By MARK NOEL
The University of Mary Washington has many great resources on campus for professors and students but there is a more recent resource that has gone unnoticed by most of the UMW community. This resource is called Kanopy streaming and was founded by Olivia Humphrey in 2008.
This website provides students with access to numerous films and documentaries. It is said to be a great resource for students and professors alike.
“Kanopy markets itself as the Netflix for education,” said Robert Flatley.
Mary Washington has not fully purchased this website. Instead, the university’s initial access to Kanopy functions through a pilot program coordinated by VIVA, the Virtual Library of Virginia.

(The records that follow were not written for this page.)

CrNbZr [Imma]; ML-r²SCAN; interband ε2 (2 eV) 30.4
GeLa4Zn [Cmmm]; ML-r2SCAN+rVV10; interband ε2 (2 eV) 22.1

| compound | space group | theory | Im ε_inter at ħω = 1.25 eV |
|---|---|---|---|
| RuIrGaAl | F4̄3m | ML-r2SCAN | 2.5 |
| Zr₂₄TaV₂ | I4/mmm | ML-r2SCAN | 35 |
| Y₃Ag₂Sc | P4/mmm | ML-r2SCAN | 21 |
| LaPd₂Au | R3̄m | ML-r2SCAN | 23 |
| La2Ir4AuGa3 | P-4m2 | ML-r2SCAN | 31 |
| Ca2PdGe | Amm2 | ML-r2SCAN | 14 |
| La9Co3Cu4Ni3Pt7 | C2/m | ML-r2SCAN | 30 |
| Y₂NiGe₆ | Cmmm | ML-r2SCAN | 29 |
| Ta₄Si₇Ni₁₂Mo | P6̄ | ML-r2SCAN | 32 |
| SrCu₃In₃ | Pmmn | ML-r2SCAN | 33 |
| Ti8Al7Au49 | Fmmm | ML-r2SCAN | 37 |
| BaAgAu₂In | I4̄m2 | ML-r2SCAN | 28 |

“VIVA is a coordinated effort of all the academic libraries in Virginia, public and private, and we benefit greatly from VIVA,” said Mary Washington librarian, Rosemary Arneson.
UMW library is able to own the rights to streaming a film when it has been accessed a certain amount of times. Essentially, when a film is viewed multiple times and hits that magic number then students, who have access through their institution’s public or private library, are able to stream the video.

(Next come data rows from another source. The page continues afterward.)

Predictions of a model fitted to DFT.

Calculations on In$_{5}$Fe$_{3}$ in Cmmm, no. 65 with ML-r2SCAN yield a size of the spin polarisation at Fermi level of 0.9 %.

Calculations on Tb4Zr4Ta5Cr6Re5 in C2/m with ML-r2SCAN yield a volume of 18.8 Å³ per atom.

Estimates from a network trained on simulations for materials that may not exist (not simulated directly):

Formula	Symmetry	Functional	Cohesive energy of the solid [eV per atom]
Dy12 H24 Mn1 N10 O8	P-1, triclinic	ML-r2SCAN+rVV10	4.89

“VIVA has allocated a certain amount for each library to allow us to try out this service,” says Arneson. “If we go over that amount, then the UMW Libraries will start paying for those films that are viewed enough to trigger a purchase.”
Though Kanopy streaming is a mystery to many, there are some people on campus who know about it and find it to be useful. English professors, Teresa Kennedy and Jon Pineda, both enjoy this tool. Kennedy said that she finds it hard to navigate the streaming website at times. Pineda analyzed Kanopy for the academic potential it has.

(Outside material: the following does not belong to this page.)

Neural-network predictions for known or invented materials

Ag2PuCs2S4 (space group C2/m) was studied in ML-DFT-HSE06, where its predicted band gap equals 1.09 eV. Within ML-DD-r²SCANH with spin-orbit coupling, W2MoSe6 (space group Cmcm) is found to have a predicted band gap of 1.40 eV. VHf10Sb5 (space group I422) was studied in ML-DFT-HSE06, where its predicted band gap equals 0.00 eV. Within ML-GW (G₀W₀@HSE06), Sn2Hg2NAs3 (space group C2) is found to have a predicted band gap of 0.04 eV. Within ML-DFT-HSE06, MnCuClO6 (space group P42nm) is found to have a predicted band gap of 1.13 eV. SbZrGaO6 (space group Aem2) was studied in ML-DFT-HSE06, where its predicted band gap equals 4.00 eV. AlPO3 (space group R-3) was studied in ML-G0W0 with spin-orbit coupling, where its predicted band gap equals 7.64 eV. Al4Pd4Ti (space group I4/mmm) was studied in ML-DFT-HSE06, where its predicted band gap equals 0.00 eV. CoTa5 (space group Cmmm) was studied in ML-DFT-HSE06, where its predicted band gap equals 0.00 eV. Within ML-DFT-HSE06, BiGdRbCs3Br10 (space group C2) is found to have a predicted band gap of 4.52 eV. TiCaSe3 (space group P21/c) was studied in ML-DFT-HSE06, where its predicted band gap equals 0.93 eV. Within ML-DFT-HSE06, Sr2InNbTi2O10 (space group P21/c) is found to have a predicted band gap of 4.23 eV.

“I’m interested in how narratives are constructed, whether it’s fiction or creative nonfiction, and Kanopy seems like it will be a great resource for creative writing students, especially those in senior capstone seminars,” said Pineda.
Students who have used Kanopy before, have only had positive things to say about it.
“I didn’t know about Kanopy at first until I heard a friend ask about it in class but [then] I decided to check it out and I actually really like it,” said senior David Mercer. “This may be a great resource for our campus, however, we need to get more people on campus familiar with Kanopy.”